Your assignment: Wherever the string "OMat" appears in the entries below, return the line that holds it.

Records supplied:
crystal  symmetry  system  method  remark  result
MnAu4Mg3  #139  -  DFT-PBEsol  -  N(E) within ~0.2 eV of EF 0.342 states/eV per atom; spin polarisation near the Fermi level -13.62 %; largest single-site spin moment (m_max) 3.811 μB; E_MCA (positive: easy axis, negative: easy plane) -0.176 meV/atom; MAE density (easy axis if positive) -1.679 MJ/m³; orbital magnetic moment μL of the most magnetic species -0.034 μB
CsKTeSe  #156  -  DFT-HSE06  doubtful: two programs disagree under PBEsol  lattice constant c 6.701 Å
Y3TaCo8  R3m  -  optB88-vdW  -  net magnetic moment μ 0.00 μ_B/atom
Hf3Zr2VN6  #156  biaxial ε∥ = -1%, (0001) plane  AM05  -  theoretical VBM–CBM gap 0.00 eV
BaRhSbO6  #163  lattice parameters set to BaRhBiO6 values  PBEsol+DMFT  -  largest paramagnetic-state d-shell local moment at long times 1.380 μB; max. instantaneous d moment 1.878 μB
Pd6PTe2  #107  -  DFT-r2SCAN  -  crystal density 9.326 g/cm3; average nearest-neighbor distance 2.629 Å; a 4.079 Å; mean bond length between the P site and its 12 nearest neighbours 2.765 Å
Zr2Mn6B  Fm-3m  spins up-up-down  DFT-r2SCAN  -  largest single-site spin moment (m_max) 2.841 μB
Zr2ZnAl  #47  -  HSE12  -  theoretical VBM–CBM gap 0.00 eV
Au4CuGa  #65  -  DFT-PBEsol  -  Debye temperature from elastic constants 164.6 K
Cd3SnS2Se2  #25  -  DFT-PBEsol  -  cell volume per atom 21.8 Å^3/atom
CrIr2  #63  -  DFT-HSE06  -  N(E) within ~0.2 eV of EF 0.553 states/eV per atom
KMnBiCl6  #149  spin-polarized, FM  DFT-HSE06  -  theoretical VBM–CBM gap 4.70 eV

Computed values

According to r²SCAN + T-matrix and Boltzmann transport, H on C's site in 3C-SiC in F-43m (neutral, 1 unpaired electron, H relaxed off the site, 1e20 defects/cm³) (remark: this method missed its lab check; leaves out scattering by the defect's spin or reorientation) has an average phonon-defect scattering rate at 2 THz of 0.88 ns⁻¹, an average phonon-defect scattering rate at 3 THz of 6.4 ns⁻¹, an average phonon-defect scattering rate at 4 THz of 48 ns⁻¹, an average phonon-defect scattering rate at 6 THz of 240 ns⁻¹, an average phonon-defect scattering rate at 8 THz of 180 ns⁻¹ and an average phonon-defect scattering rate at 12 THz of 120 ns⁻¹.
According to r²SCAN + T-matrix and Boltzmann transport, P on Ga's site in alpha-Ga2O3 in R-3c (charge +2, no free-carrier scattering, 1e20 defects/cm³) (remark: this method missed its lab check on dopants that give free carriers; the defect's scattering is probably a little low) has an average phonon-defect scattering rate at 1.5 THz of 0.80 ns⁻¹, an average phonon-defect scattering rate at 2 THz of 3.3 ns⁻¹, an average phonon-defect scattering rate at 3 THz of 38 ns⁻¹, an average phonon-defect scattering rate at 4 THz of 75 ns⁻¹, an average phonon-defect scattering rate at 6 THz of 82 ns⁻¹ and an average phonon-defect scattering rate at 8 THz of 110 ns⁻¹.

Calculated properties

When orthorhombic GaIn3PSb3 in Amm2 is calculated with MACE-MPA-0 (machine-learned potential), the ΔH_f is -0.10 eV/atom.

We ran LDA on orthorhombic AlAsGaP in I212121 and found that its ΔH_f is -0.46 eV/atom.

When tetragonal MgNbO6Ta in P42nm is calculated with MACE-MPA-0+D3(BJ) (machine-learned potential), the ΔH_f is -2.94 eV/atom.

We ran PET-OMat-S (machine-learned potential) on orthorhombic FeMnP2 in Pmn21 and found that its ΔH_f is -0.63 eV/atom.

We ran r²SCAN on trigonal Cd2ClP in P3m1 and found that its ΔH_f is -0.48 eV/atom.

As measured, TiS2 (P-3m1) has a formation enthalpy of -407.1 kJ/mol (298 K). When tetragonal titanium disulfide (TiS2) in I-42d is calculated with r²SCAN (remark: doubtful: it includes the strain energy of another functional's geometry), the ΔH_f is -1.25 eV/atom.

We ran r2SCAN+rVV10 on monoclinic HfSe4Ta in P2/m (remark: doubtful: it includes the strain energy of another functional's geometry) and found that its ΔH_f is -1.19 eV/atom.

Experiment gives Al2Cu (I4/mcm) a formation enthalpy of -9.75 kcal/mol (298 K). When C16 Al2Cu is calculated with LDA, the ΔH_f is -0.19 eV/atom.

We ran r²SCAN on orthorhombic Cd4MgPdPtZn in Fmm2 (remark: doubtful: it includes the strain energy of another functional's geometry) and found that its ΔH_f is -0.25 eV/atom.

We ran PBE on Lu4AlGa3O12 in R3 and found that its ΔH_f is -2.80 eV/atom.

When Hf2GeSiO8 in I-4 is calculated with MACE-MPA-0+D3(BJ) (machine-learned potential), the ΔH_f is -3.12 eV/atom.

Experimentally, ZnTe (F-43m) has a formation enthalpy of -0.6244 eV/atom (zincblende, 298 K). We ran LDA on ZnTe in F-43m (remark: doubtful: it includes the strain energy of another functional's geometry) and found that its ΔH_f is -0.36 eV/atom.

When an ultrathin sheet of NbS2Te6W3 is calculated with SevenNet-0 (machine-learned potential), the ΔH_f is -0.43 eV/atom.

We ran PW91 on trigonal Ge4SiSn in P3m1 (remark: doubtful: it includes the strain energy of another functional's geometry) and found that its ΔH_f is 0.07 eV/atom.

We ran PBE on monoclinic Al3As2In3Sb4 in Cm (remark: doubtful: it includes the strain energy of another functional's geometry) and found that its ΔH_f is -0.17 eV/atom.

We ran PBEsol on orthorhombic As2GaIn2P in Imm2 and found that its ΔH_f is -0.22 eV/atom.

When orthorhombic Cd5Pt5Sr2 in Amm2 is calculated with PBEsol, the ΔH_f is -0.47 eV/atom.

We ran PBE+D3 on Cd3Hg2STe4 in Cm (remark: doubtful: it includes the strain energy of another functional's geometry) and found that its ΔH_f is -0.33 eV/atom.

We ran rev-vdW-DF2 on an ultrathin sheet of 3R-indium monoselenide (1L) (remark: doubtful: it includes the strain energy of another functional's geometry) and found that its ΔH_f is -0.44 eV/atom.

We ran PBE+D3(BJ) on monoclinic MoSe4W in C2/m and found that its ΔH_f is -0.62 eV/atom.

We ran SevenNet-l3i5 (machine-learned potential) on Ta2NbSi6 in C222 and found that its ΔH_f is -0.50 eV/atom.

We ran PBE on wolframite-type scandium tantalate (remark: doubtful: it includes the strain energy of another functional's geometry) and found that its ΔH_f is -3.19 eV/atom.

When monoclinic Ga2S2Se in Cc is calculated with MACE-MPA-0 (machine-learned potential), the ΔH_f is -0.64 eV/atom.

We ran PBE+D3(BJ) on an ultrathin sheet of rhombohedral Cl3Ni3P3Te in R3 (1L) and found that its ΔH_f is -0.12 eV/atom.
First-principles data

Ag4PuF10 in I4/m / r2SCAN / formation energy -2.14 eV/atom
BaCu2Ge2O7 in Pnma / r2SCAN+U / formation energy -1.85 eV/atom
Sc(H2PO4)3 in R3c / r2SCAN / formation energy -2.04 eV/atom
HfZr2InC in P4/mmm / r2SCAN / formation energy -0.61 eV/atom
Ba3LaLuS6 in R-3c / r2SCAN+rVV10 / formation energy -2.50 eV/atom
LiNiPaO4 in Imma / r2SCAN+U / formation energy -2.73 eV/atom
Fr2KAmCl6 in Fm-3m / r2SCAN+rVV10 / formation energy -2.37 eV/atom
RbMgZnBr5 in C2/c / r2SCAN+rVV10 / formation energy -1.51 eV/atom
Y2PdZn16 in R3m / r2SCAN / formation energy -0.33 eV/atom
Ti5Mn4Fe in P4/mmm / r2SCAN / formation energy -0.14 eV/atom
Fe14CoSi in Cmmm / r2SCAN / formation energy -0.09 eV/atom
ZrGaGe in Cmcm / r2SCAN / formation energy -0.60 eV/atom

First-principles data

Crystal  Space group  Case  Method  Result
rhombohedral Sc<sub>2</sub>InS  R-3m  (11-20) surface plane, slab thickness = 5.3 Å  DFT (LDA)  DOS within ~0.2 eV of E<sub>F</sub> 0.892 states/eV per atom
Ti3Ni  Cmcm  (001) surface, 6.1 Å film  DFT-PBEsol  DOS within ~0.2 eV of E<sub>F</sub> 1.637 states/eV per atom
tetragonal SrCoNiP<sub>2</sub>  I-4m2  -  DFT-HSE06  DOS within ~0.2 eV of E<sub>F</sub> 0.351 states/eV per atom; spin polarization near the Fermi level 18.30 %; max. atomic spin moment m<sub>s</sub> 1.444 Bohr magnetons
tetragonal FeRh<sub>2</sub>Ge  I4/mmm  (100) surface plane, slab thickness = 5.9 Å  DFT-PBEsol  DOS within ~0.2 eV of E<sub>F</sub> 0.899 states/eV per atom; spin polarization near the Fermi level -47.61 %; max. atomic spin moment m<sub>s</sub> 3.257 Bohr magnetons
La2Co2Ge2N  C2/m  -  DFT-r2SCAN  DOS within ~0.2 eV of E<sub>F</sub> 0.796 states/eV per atom
Mn3Co  P4/mmm  (110) surface, 3.9 Å film  HSE12  DOS within ~0.2 eV of E<sub>F</sub> 0.343 states/eV per atom; spin polarization near the Fermi level -35.39 %; max. atomic spin moment m<sub>s</sub> 3.978 Bohr magnetons
rhombohedral dibarium nitride  R-3m  (10-11) surface plane, slab thickness = 16.8 Å  DFT-HSE06  DOS within ~0.2 eV of E<sub>F</sub> 0.347 states/eV per atom
tetragonal Ti<sub>2</sub>Mo  I4/mmm  (001) surface plane, slab thickness = 9.4 Å  DFT-r2SCAN  DOS within ~0.2 eV of E<sub>F</sub> 1.388 states/eV per atom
At the r2SCAN level, ZnLaCa [I4mm, no. 107] shows an a-axis length of 3.662 Å, a cell length c of 13.70 Å, a volumetric mass density of 4.415 g/cm^3, a mean NN distance of 3.168 Å and a minimum nearest-neighbour distance of 3.162 Å.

Calculated properties

| Compound | Space group | Case | observed | Functional | Remark | Result |
|---|---|---|---|---|---|---|
| tetragonal Tl2TaNbO6 | P4/mmm | uniaxial strain ε = +1% along [110] | - | DFT-r2SCAN | doubtful: it includes the strain energy of another functional's geometry | E_strained − E_unstrained -0.509 meV per atom |
| orthorhombic ZrTi7N4 | Amm2 | uniaxial [001] strain of -3%, laterally clamped | - | DFT-r2SCAN | - | electronic DOS in a window of about ±0.4 eV centered on the Fermi energy 0.461 states/eV per atom; E_strained − E_unstrained 15.85 meV per atom; uniaxial stress (tension positive) -13.85 GPa |
| orthorhombic HFeSe2 | Pnnm | +1% biaxial strain parallel to (001) | - | PET-OMat-S (machine-learned potential) | - | E_strained − E_unstrained 1.918 meV per atom; half-trace of the in-plane stress tensor (compression negative) 2.102 GPa |
| tetragonal HfSi5N8 | I-4 | - | - | PET-OMat-S+D3(BJ) (machine-learned potential) | - | formation enthalpy -1.17 eV/atom |
| rhombohedral Cd2STe | R3m | at 1.5 GPa | - | DFT-PBEsol | - | lattice parameter along the a axis 4.313 Å; c-axis length 42.47 Å; density 5.598 g cm⁻³; nearest-neighbor distance averaged over all atoms 2.602 Å; d_min(Te–first shell) 2.737 Å; longest Te–X distance (X = first-shell neighbor) 2.790 Å |
| cubic perovskite lead metastannate | Pm-3m | - | PbSnO3 (Fd-3m): band gap = 2.8 eV (powder, UV-vis diffuse reflectance) | B3LYP | - | calculated Eg^dir 4.448 eV |
| cubic TaSi3Ge4 | P-43m | - | - | revTPSS | - | formation enthalpy 0.47 eV/atom |
| trigonal Ge2Ga2Te5 | P-3m1 | +3% biaxial strain parallel to (0001) | - | r2SCAN+rVV10 | - | lattice parameter along the a axis 4.211 Å; c-axis length 16.24 Å; density 6.144 g cm⁻³; nearest-neighbor distance averaged over all atoms 2.849 Å; d_min(Te–first shell) 2.754 Å; longest Te–X distance (X = first-shell neighbor) 3.106 Å |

First-principles data

## AgCuCdSnS$_4$ (No. 82), bands: hse06, direction: fastest, kelvin: 300, field: 47, length: 50
ensemble Monte Carlo (on r²SCAN's valleys corrected by HSE06) results
electron ⟨v⟩ over the first 50 nm travelled at F = 47 kV/cm: 2.19 10⁷ cm/s
Monte Carlo electron mobility along the field: 1300 cm² V⁻¹ s⁻¹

DFT results

compound  symmetry  system  functional  remark  E_vac − EF [eV]  lab value
AuCd(11-20) surface  R-3m  slab thickness = 10.5 Å  optB88-vdW  -  4.5  -
PtNiSi2(010) surface  Pmn2_1  slab thickness = 10.8 Å  r2SCAN meta-GGA  -  4.9  -
Ge2Sb2Se5  -  neutral selenium monovacancy (next to 3 Ge and 3 Sb) in a sheet, periodic cell with 36 atoms  rev-vdW-DF2  doubtful  4.5  -
ReSTe  R3m  sheet, 4 layers  DFT (PBEsol)  doubtful  4.6  -
TiW4  C2/m  (110) surface, 8.4 Å film  DFT (PBE)  -  4.4  -
Hf3Ge2(100) surface  P4/mbm  slab thickness = 10.6 Å  r2SCAN meta-GGA  -  3.9  -
SbRhS4  -  substitutional bismuth on the sulfur site (next to 3 Rh) in a sheet, doped with 12.5% bismuth  r²SCAN+D3(BJ)-ATM  doubtful  5.5  -
MgFeClI2Br  -  sheet  DFT (PBE)  doubtful: the run may have ended in a false, metastable or unconverged electronic or spin state  5.0  -
WGeSi  I4mm  (100) surface, 8.2 Å film  DFT (PBE)  -  4.8  -
Co2AgCu(110) surface  P4mm  slab thickness = 3.8 Å  DFT (PBE)  -  4.7  -
hexagonal close-packed Zn(0001) surface  -  slab thickness = 11.6 Å  DFT (PBEsol)  -  4.3  work function 4.26 eV ((0001) face, photoelectric)
PtNiSi  I-4m2  (100) surface, 7.8 Å film  r2SCAN meta-GGA  -  5.1  -
TiPt3  -  (111) slab, approximately 9 Å thick, with Ir on the outermost Pt sites  vdW-DF-cx  -  5.1  -
NbSSe  R3m  two-dimensional crystal, 1 ML  PBE+D3(BJ)  doubtful  5.6  -
SbAs(11-20) surface  R3m  slab thickness = 14.2 Å  DFT (PBEsol)  doubtful  4.5  -
TiSe(001) surface  Pnma  slab thickness = 12.5 Å  r2SCAN meta-GGA  -  4.0  -
Heusler TiRu2Al(110) surface  -  slab thickness = 4.3 Å  DFT (PBEsol)  -  4.7  -
MoP2  C2/m  (100) surface, 7.4 Å film  r2SCAN meta-GGA  -  4.7  -
SnO  -  In substituting for Sn in a sheet, 5.56% In  PBE+D3(BJ)  -  4.5  -
HfZrCN(11-20) surface  P3m1  slab thickness = 4.8 Å  DFT (PBE)  -  3.4  -
In2Ga4SeS5  -  neutral gallium monovacancy (site 3 of 4) in a sheet, periodic cell with 36 atoms  DFT-LDA  -  6.0  -
Fe3Co(010) surface  Cmmm  slab thickness = 4.0 Å  DFT (PBE)  -  4.7  -
In2SbBi  P4mm  two-dimensional crystal, 2-layer slab  PBE+D3(BJ)  doubtful  4.1  -
monteponite (CdO)  -  (110) surface, slab thickness = 10.1 Å  LAK  -  5.2  -
Ti2CN(11-20) surface  R-3m  slab thickness = 7.5 Å  DFT (PBEsol)  -  3.7  -
GaSn(100) surface  I-4m2  slab thickness = 13.9 Å  DFT-LDA  -  4.2  -
ordered W0.5Mo0.5(100) surface  Cmmm  slab thickness = 7.8 Å  DFT (PBE)  -  3.4  -
AgTe2Se(100) surface  I4/mmm  slab thickness = 5.8 Å  DFT (PBE)  -  4.1  -
TiMoC(100) surface  I-4m2  slab thickness = 8.5 Å  DFT (PBEsol)  -  4.1  -
TaNbCN(11-20) surface  R3m  slab thickness = 9.4 Å  DFT (PBE)  -  3.9  -
Ba2N(10-11) surface  R-3m  slab thickness = 6.7 Å  AM05  -  0.1  -
ZrVS4  -  two-dimensional crystal  PW91  -  6.0  -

The answer:
We ran PET-OMat-S (machine-learned potential) on orthorhombic FeMnP2 in Pmn21 and found that its ΔH_f is -0.63 eV/atom.
| orthorhombic HFeSe2 | Pnnm | +1% biaxial strain parallel to (001) | - | PET-OMat-S (machine-learned potential) | - | E_strained − E_unstrained 1.918 meV per atom; half-trace of the in-plane stress tensor (compression negative) 2.102 GPa |
| tetragonal HfSi5N8 | I-4 | - | - | PET-OMat-S+D3(BJ) (machine-learned potential) | - | formation enthalpy -1.17 eV/atom |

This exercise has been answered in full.